Leontine Adelheid Marie Pauline of Metternich-Winneburg was one of the daughters of prince Klemens von Metternich-Winneburg by his first wife, Eleonore (Laure) von Kaunitz-Rietberg. Leontine was married, when she had twenty-four, with an hungarian count, Moriz Sándor of Szlavnicza, known in the Empire as a passionate horseman. One year after the wedding Moriz & Leontine, they had their only daughter,
Pauline Clementine Marie Walburga Sándor of Szlavnicza, born in Wien 26th February 1836.
Pauline spent her whole childhood in the Wien residence of her maternal grand-father, prince Metternich, who lived with his third wife, Melanie Zichy-Ferraris. Of course, Paulina knew from her most tender age Richard, the only son born in the second marriage of Metternich with lovely Maria Antonia von Leykam, so a younger half-brother of Leontine and uncle of Pauline

On June 1856, Richard, twenty seven years old, married his niece Pauline, twenty years old.

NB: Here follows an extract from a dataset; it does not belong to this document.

PBE+D3(BJ) predicts that wurtzite HgS (space group P63mc) has a frequency of the lowest Γ-point optical mode (negative values denote imaginary frequencies) of 21.63 cm^-1. DFT (PBEsol) predicts that a free-standing 2D crystal of Bi2 Cd1 Se4 has an EA of 5.02 eV. PET-OMat-S (machine-learned potential) predicts that Co2 Fe2 Pd3 (space group No. 107) has a formation energy per atom of -0.02 eV per atom. MACE-MPA-0 (machine-learned potential) predicts that 3C-SiC (space group F-43m) (+2.4% uniaxial strain along [001], other dimensions held) has a strain energy of 6.387 meV/atom and a tension-positive uniaxial stress of 8.053 GPa. PET-OMAD-S (machine-learned potential) predicts that As1 In4 N3 (space group No. 38) (+2% biaxial strain in the (010) plane, other dimensions held) has a strain energy of 9.408 meV/atom and an avg. in-plane stress (+ = tension) of 3.944 GPa. PET-MAD-S 1.6 (machine-learned potential) predicts that Cl6 Cs4 Zn1 (space group No. 229) has an average volume per atom of 41.9 Å³/atom. DFT (PBEsol) gives Cr1 P2 (space group No. 191) (remark: not the ground state; without LO-TO splitting) an ω_max(Γ) of 261 cm^-1. DFT (PBEsol) gives HgZnSeTe (space group P3m1) a density ρ of 6.923 g/cc, a nearest-neighbor distance averaged over all atoms of 2.593 Å, a cell length a of 4.280 Å, a c of 7.145 Å and an average distance from the Hg site to its 4 nearest neighbors of 2.727 Å. DFT (PBE) predicts that O4 Ru1 Ta1 (space group No. 65) has a net spin moment of 0.07 μ_B/atom. TPSS gives GeTiO3 (space group Pm-3m) a calculated band-gap energy of 2.05 eV. DFT (PBEsol) gives Au1 B1 Se2 (space group No. 156) a formation energy per atom of 0.24 eV per atom. DFT (r2SCAN) gives a free-standing 2D crystal of ordered W0.5Mo0.5O3 a calculated Eg (direct) of 2.610 eV. PBE+D3(BJ) gives 2H-WSe2 (-3.6% uniaxial strain along [0001]) (remark: without LO-TO splitting) an ω_max(Γ) of 309 cm^-1. In the lab, unstrained WSe2 (P63/mmc) shows a highest zone-centre phonon of 310 cm⁻¹ (resonant Raman scattering). GW (G₀W₀@PBE) predicts that smithsonite (ZnCO3) (space group R-3c) (+1.6% biaxial strain in the (0001) plane) has a calculated band-gap energy of 6.16 eV. DFT-LDA gives Sr2ZrHfO6 (space group Pmm2) a calculated Eg (direct) of 3.720 eV. PBE+U gives F8 Li2 Mn1 Zr1 (space group No. 82) a net spin moment of 0.42 μ_B/atom. DFT (PBE) predicts that TiVO4 (space group I-4m2) (+1% uniaxial strain along [001]) has an average transverse strain of -0.285 %. WC predicts that a free-standing 2D crystal of F3 Ti1 (-1% biaxial strain in its plane) has a N(E) within ~0.2 eV of EF of 0.997 states/eV per atom, a spin polarisation in the vicinity of the Fermi level of 100 % and a maximum atom-resolved spin moment of 0.716 μB. DFT (PBEsol) gives ordered Ge0.5Si0.5O2 (space group No. 4) (+1.6% uniaxial strain along [001], other dimensions held) a shortest Si–X distance (X in the first shell) of 1.619 Å and a maximum first-shell Si–neighbour separation r_max of 1.631 Å. GW (G₀W₀@PBEsol) predicts that K1 Li1 N2 Sn1 (space group No. 115) (+0.5% biaxial strain in the (100) plane) has a calculated Eg (direct) of 1.375 eV. DFT (PBEsol) predicts that MnP-type FeAs (remark: doubtful) has a N(E) within ~0.2 eV of EF of 0.343 states/eV per atom. DFT (r2SCAN) predicts that MnFe2Ge (space group R-3m) has a net spin moment of 0.82 μ_B/atom. When MnFe2Ge (alloy, P63/mmc) is measured, the saturation moment per atom is 1.275 μB (10 K, SQUID magnetometry up to 5 T). DFT (PBEsol) gives pyrite-type CdSe2 (space group No. 205) (+1% biaxial strain in the (001) plane) an average volume per atom of 24.3 Å³/atom. HSE06@PBE gives In1 P1 S4 (space group No. 82) (at 3 GPa) a calculated band-gap energy of 3.25 eV. In experiments on In1 P1 S4 (I-4) at ambient pressure, the band gap is 3.44 eV. DFT (PBE) predicts that Cr1 Fe1 Lu1 O4 (space group No. 160) (+3.6% uniaxial strain along [0001]) has an average transverse strain of -0.999 %. DFT-LDA gives rock-salt CdTe (space group Fm-3m) a formation energy per atom of -0.23 eV per atom. Experiment gives CdTe (F-43m) a formation enthalpy of -0.5317 eV/atom (298 K). DFT-LDA predicts that ReWMo2S8 (space group P-6m2) has a N(E) within ~0.4 eV of EF of 0.251 states/eV per atom. PET-OMAD-S (machine-learned potential) predicts that Cu6 In1 Sn1 (space group No. 123) (+1% biaxial strain in the (001) plane) has a strain energy of 0.817 meV/atom and an avg. in-plane stress (+ = tension) of 0.910 GPa. DFT (PBEsol) gives YAlN2 (space group C2/m) a hole conductivity effective mass (directional harmonic mean) of 1.030 m₀. DFT (PBE) predicts that K2Ag2SeTe (space group P4mm) has a calculated Eg (direct) of 0.635 eV. DFT-LDA predicts that Ag1 Cl4 In1 (space group No. 12) (+0.75% biaxial strain in the (100) plane) has a frequency of the lowest Γ-point optical mode (negative values denote imaginary frequencies) of 35.36 cm^-1. rev-vdW-DF2 gives ordered In0.5Ga0.5Se (space group No. 156) (-3% uniaxial strain along [11-20]) a cell length a of 3.912 Å, a c of 33.05 Å, a density ρ of 5.297 g/cc, a nearest-neighbor distance averaged over all atoms of 2.562 Å, a shortest In–X distance (X in the first shell) of 2.630 Å and a maximum first-shell In–neighbour separation r_max of 2.794 Å.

It was a love match. They were happy, despite the frequent affairs of Richard with actresses. I suppose that Pauline could understand very well her unfaifthful husband. Richard had a deep resemblance with his father, Pauline´s grand-father, Klemens. As a young diplomat, Richard wished to became an emminence of european diplomacy as his father was, and, in his private life, Richard followed the line traced by Klemens, too... Remember that old Metternich had a very succesful marriage with his first wife Eleonore (grand-mother of Pauline) as he had extra conjugal relationships with notorious women as the russian Ekaterine Bragation, the princess of Courland Wilhelmine Biron or, later, Dorothea princess Lieven

Pauline, a energetic and passionate woman, ardent patron of music, accompanied her husband to the diplomatic missions at Dresden and, later, Paris. This was another connection to her grand-mother Eleonore, who, as a newly married, accompanied Klemens to diplomatic missions at Dresde and Paris, too
Richard and Pauline had three daughters:
1.-Sophie Marie Antoinette Leontine Melanie Julie Metternich-Sándor von Winneburg.

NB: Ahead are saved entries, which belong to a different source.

Crystal & Symmetry & Functional & Remark & Result \\
\hline
InNaRb2I4 & P2/m & r²SCAN+rVV10 & - & electron mass parallel to the b-axis 0.38 m_0; electron effective mass in a direction tilted 4 degrees from the c axis 0.50 m_0; m_e* at 4° from the (100) plane normal 2.3 m_0 \\
Ga4Ti5 & P63/mcm & r2SCAN meta-GGA & - & plasma energy ħω_p 2.45 eV; √⟨v_F²⟩ 2.10 ×10⁵ m/s; ρ_0 × λ 18.7 ×10⁻¹⁶ Ω m²; minimum plasma energy ħω_p 1.75 eV; maximum Drude plasma frequency 3.46 eV; electrical resistivity times electron mean free path (ρ·λ) for transport along the best axis 10.1 ×10⁻¹⁶ Ω m² \\
AlCrV2 & P4/mmm & r2SCAN meta-GGA & - & Cr quadrupolar coupling magnitude 9.20 MHz; highest ν_NQR(Cr) 4.60 MHz; V_zz(Al) -1.16 ×10²¹ V/m²; asymmetry parameter of the electric field gradient at Al 0.00; Al quadrupolar coupling magnitude 4.12 MHz; highest ν_NQR(Al) 1.24 MHz \\
Pd6Fe2Cr & Fmmm & r2SCAN meta-GGA & - & plasma energy ħω_p 5.02 eV; √⟨v_F²⟩ 4.67 ×10⁵ m/s; ρ_0 × λ 11.9 ×10⁻¹⁶ Ω m²; minimum plasma energy ħω_p 4.96 eV; maximum Drude plasma frequency 5.06 eV; electrical resistivity times electron mean free path (ρ·λ) for transport along the best axis 11.1 ×10⁻¹⁶ Ω m² \\
Au4MgCa2Sr & R-3m & r2SCAN meta-GGA & - & Ca quadrupolar coupling magnitude 2.40 MHz; highest ν_NQR(Ca) 0.515 MHz; V_zz(Mg) -0.59 ×10²¹ V/m²; asymmetry parameter of the electric field gradient at Mg 0.00; Mg quadrupolar coupling magnitude 2.84 MHz; highest ν_NQR(Mg) 0.853 MHz \\
CrAl2AcO6 & C2/c & r²SCAN+U & - & Cr-site μ_spin magnitude (incl. SOC) 2.47 Bohr magnetons; total spin magnetic moment with spin-orbit coupling 3.00 μB per formula unit \\
FrScSe2O8 & P-3 & r2SCAN meta-GGA & - & energy above the convex hull 0.0 meV atom⁻¹; calculated density 4.19 g cm⁻³; ΔH_f (incl. SOC) -1.649 eV atom⁻¹ \\
PtHf6Se2 & P-62m & r2SCAN meta-GGA & - & bulk modulus B_0 141 GPa \\
AgPdCa4 & C2/c & r2SCAN meta-GGA & - & ε_2^inter(0.5 eV) 90; ε_2^inter(0.75 eV) 52; ε_2^inter(1 eV) 28; ε_2^inter(1.25 eV) 19; ε_2^inter(1.5 eV) 13; ε_2^inter(2 eV) 5.8 \\
IrNiFe2 & Pmmm & r2SCAN meta-GGA & - & bare Drude plasma energy 3.69 eV; lowest unscreened intraband plasma energy over electric-field directions 2.40 eV; solar absorptance of an opaque sample 37 %; T_vis of a 10 nm film 9 %; spectral width of the hyperbolic regime 0.00 eV; average interband dielectric loss factor ε″ over the 800–2500 nm band 38 \\
BaOsTeO6 & P312 & r2SCAN meta-GGA & - & effective hole mass parallel to the ab plane 0.55 m_0 \\
PdOsTi2Sb2 & I-42d & r2SCAN meta-GGA & - & CBM effective mass 1.50 m_0 \\
Cs4SbBr & C2/c & r²SCAN+rVV10 & - & cesium 5p occupation number per atom 6.0; Cs 5p-band center vs. VBM (occupied states) -10.00 eV; antimony 5s occupation number per atom 1.8; Sb 5s-band center vs. VBM (occupied states) -7.10 eV; antimony 5p occupation number per atom 4.7; Sb 5p-band center vs. VBM (occupied states) -0.29 eV \\
IrLi3H6 & Pnma & r2SCAN meta-GGA & - & hole effective mass along b 3.3 m_0; hole effective mass along the a axis 8.6 m_0; hole effective mass along the c axis 15 m_0 \\
Na2VSO4F3 & P-1 & r²SCAN+U shifted to the HSE06 gap & - & lowest photon energy with direct absorption coefficient α_dir ≥ 1 μm⁻¹ 4.72 eV; calculated energy difference ΔE (absorption onset minus band gap) 1.23 eV; lowest photon energy with direct absorption coefficient α_dir ≥ 10 μm⁻¹ 5.67 eV; α at 589 nm (direct transitions only) 0.00 per μm; photovoltaic efficiency limit of a 0.5 μm film from direct optical transitions 0.1 % \\
PuPdSr2O6 & R-3 & r2SCAN meta-GGA & - & magnetic moment 0.40 μB per atom \\
KYbP2O7·2H2O & P21/c & r2SCAN meta-GGA & - & local magnetic moment on Yb 0.96 Bohr magnetons \\
BiNiZr & Pmma & r²SCAN+rVV10 & elastically unstable & C11 116 GPa; C12 70.3 GPa; C13 24.9 GPa; C22 163 GPa; C23 12.6 GPa; C33 65.7 GPa \\
SnBaRb2Sb2 & Pmc21 & r²SCAN+rVV10 & - & rubidium 4p occupation number per atom 6.0; Rb 4p-band center vs. VBM (occupied states) -12.73 eV; barium 5p occupation number per atom 6.0; Ba 5p-band center vs. VBM (occupied states) -13.75 eV; tin 5s occupation number per atom 1.7; Sn 5s-band center vs. VBM (occupied states) -7.03 eV \\
Au3Rb6IBr2 & C2/m & r²SCAN+rVV10 & - & average Rb Bader charge 0.81 e; average Au Bader charge -0.79 e; average I Bader charge -0.80 e; average Br Bader charge -0.84 e \\
NbTaSe3 & P21/m & r2SCAN meta-GGA & - & C44 60.1 GPa; C55 49.5 GPa; C66 37.7 GPa; C15 19.0 GPa; C25 8.9 GPa; C35 21.7 GPa \\
RuBiBaO6 & P312 & r²SCAN shifted to the HSE06 gap & - & n(0) 2.31; high-frequency dielectric constant ε_∞ 5.36; 589 nm refractive index 2.78; long-wavelength Δn 0.349; optical birefringence at 589 nm 0.857; lowest photon energy with direct absorption coefficient α_dir ≥ 1 μm⁻¹ 2.18 eV \\
In5Sb & Amm2 & r2SCAN meta-GGA & - & V/N 27.4 Å³ per atom \\
VTlRb2Se4 & I-42m & r²SCAN+rVV10 shifted to the HSE06 gap & - & real part of the refractive index at 589 nm with the electric field perpendicular to c 2.56; n (E ∥ c, λ = 589 nm) 3.45 \\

2.-Antoinette Pascaline Metternich-Sándor von Winneburg.
3.-Klementine Marie Melanie Sophie Leontine Crescentia Metternich-Sándor von Winneburg.

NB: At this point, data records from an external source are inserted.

optB86b-vdW on r2SCAN geometries predicts that Na on Co's site in CoSi2 in Fm-3m (remark: not checked against measurements) has a solution energy (against bulk Na and bulk Co) of 4.89 eV.
r²SCAN predicts that a Mo_W center in WSi2 (tungsten disilicide) in I4/mmm (remark: not checked against measurements; may not be converged with the cell's size) has a solution energy (against bulk Mo and bulk W) of -0.49 eV.
r2SCAN on r2SCAN+rVV10 geometries gives one HF molecule in hybrid organosilica glass (SiCOH) with CH2 substituted for one in four bridging oxygens (simulation cell Si32C16O48H32) (most favorable site in one cell, center to nearest glass atom 2.44 Å before insertion, shortest contact after insertion 1.72 Å for H–O) (remark: not checked against measurements; the glass is a bond-switching model) a solution energy (from the free gas, negative if bound) of -0.47 eV.
r2SCAN+rVV10 on r2SCAN geometries gives interstitial La in amorphous SiOCN containing 11% H (q = +1, midgap Fermi level, mean over the most stable site in each supercell) (remark: not checked against measurements; the glass is a bond-switching model) a solution energy (against bulk La) of -2.57 eV and a solution energy (against a free La atom) of -6.78 eV.
RPBE on r2SCAN geometries gives a Cu_Ti center in Ti (titanium) in P6_3/mmc (remark: not checked against measurements) a solution energy (against bulk Cu) of 0.14 eV.
DD-PBE0 on r2SCAN geometries predicts that Ca_i in amorphous Si4O5N2 (q = +1, midgap Fermi level, mean over the most stable site in each supercell) (remark: not checked against measurements; a learned potential made the glass) has a solution energy (against a free Ca atom) of -3.55 eV.
r2SCAN+rVV10 on rescaled r2SCAN geometries predicts that interstitial Br in Mo in Im-3m (most stable site, Br taken from Br2 gas) (remark: not checked against measurements; the small cell strains the interstitial, raising its energy) has a solution energy (without zero-point energy) of 8.55 eV and a solution energy (with zero-point energy from r2SCAN) of 8.59 eV.
optB86b-vdW on r2SCAN geometries gives an In_Al center in Al3Sc (scandium trialuminide) in Pm-3m (chemical potentials bounded by the elemental phases or spontaneous vacancy formation, competing compounds not considered) (remark: not checked against measurements) a solution energy (Al-rich, In from bulk In) of 0.49 eV and a solution energy (Sc-rich, In from bulk In) of -0.15 eV.
r2SCAN+rVV10 predicts that one CH4 molecule in amorphous SiO2 with one OH group per six Si atoms (Si36O75H6 model) (most favorable site in one cell, center to nearest glass atom 3 Å before insertion, shortest contact after insertion 2.53 Å for H–O) (remark: not checked against measurements; the glass is a bond-switching model) has a solution energy (from the free gas, negative if bound) of -0.29 eV and a zero-point correction to the solution energy of 0.06 eV.
PBEsol on rescaled r2SCAN geometries gives Cl trapped at a vacancy of Al in CoAl in Pm-3m (Cl next to 8 Co and 1 Al, including the vacancy's formation, Cl taken from HCl with release of H2, removed Al referred to the pure element) (remark: not checked against measurements; run without spin, though r2SCAN would give the crystal moments) a solution energy (without zero-point energy) of 5.46 eV and a solution energy (with zero-point energy from r2SCAN) of 5.46 eV.
PBEsol on r2SCAN geometries gives Ir_i in amorphous HfSiO4 (q = +1, midgap Fermi level, mean over the most stable site in each supercell) (remark: not checked against measurements; a learned potential made the glass) a solution energy (against bulk Ir) of 3.61 eV and a solution energy (against a free Ir atom) of -4.76 eV.
PBEsol on rescaled r2SCAN geometries gives interstitial Cl in Pt in Fm-3m (most stable site, Cl next to 4 Pt, Cl taken from HCl with release of H2) (remark: not checked against measurements; run without spin, though r2SCAN would give the crystal moments; the small cell strains the interstitial, raising its energy) a solution energy (without zero-point energy) of 6.36 eV and a solution energy (with zero-point energy from r2SCAN) of 6.39 eV.
RPBE on rescaled r2SCAN geometries gives a S_i center in RuSi (ruthenium monosilicide) in Pm-3m (lowest-energy site, S coordinated by 2 Si and 4 Ru, relative to gas-phase S2) (remark: not checked against measurements; the small cell strains the interstitial, raising its energy) a solution energy (without zero-point energy) of 5.80 eV and a solution energy (with zero-point energy from r2SCAN) of 5.85 eV.
r2SCAN on r2SCAN+rVV10 geometries predicts that one Ar atom in hydrogenated amorphous silicon carbon nitride (SiCN:H) with 39 at.% H (model composition Si36N22C28H54) (most favorable site in one cell, center to nearest glass atom 2.74 Å before insertion, shortest contact after insertion 2.75 Å for Ar–H) (remark: not checked against measurements; the glass is a bond-switching model) has a solution energy (from the free gas, negative if bound) of -0.04 eV.
DD-PBE0 on r2SCAN geometries gives Ru_i in amorphous Si3N4 (charge state 0, averaged over the lowest-energy site in each cell) (remark: not checked against measurements; a learned potential made the glass; the guest binds to a flaw of the glass in some cells) a solution energy (against a free Ru atom) of -3.53 eV.
r²SCAN predicts that a Mo_W center in W2C (tungsten semicarbide) in P-31m (chemical potentials bounded by the elemental phases or spontaneous vacancy formation, competing compounds not considered) (remark: not checked against measurements) has a solution energy (W-rich, Mo from bulk Mo) of -0.24 eV and a solution energy (C-rich, Mo from bulk Mo) of -0.28 eV.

The younger daughter, Klementine, was badly injured by her dog in her childhood. She survived, but she was disfigured...and she decided never to marry due her scarred face. Another tragedy in Pauline´s life happened in 1890, when her son-in-law Georg Wilhelm von Waldstein, insane and alcoholic, murdered his wife Antoinette Pascaline in Duchkov. This also remembered her grand-mother Eleonore, who suffered a lot when she lost before time his two elder daughters, the clever and lovely Marie (favourite of her father) and the beautiful Clementine.
Pictures of Pauline:



Pauline described herself as the "best-dressed monkey at Paris". She was not a beauty, but she had her own style and she became the face of fashion in Second Empire. French courtiers nicknamed her "Madame Chiffon", but, at the same time, all their wives and daughters wished to wear chiffon dresses in a special tone of green as Pauline did. She was always a woman of character, who performed operas an her house playing a role herself, but also fought a duel in Liechtenstein, on 1892, with countess Kielmansegg over arrangements at the Vienna Musical and Theatrical Exhibition!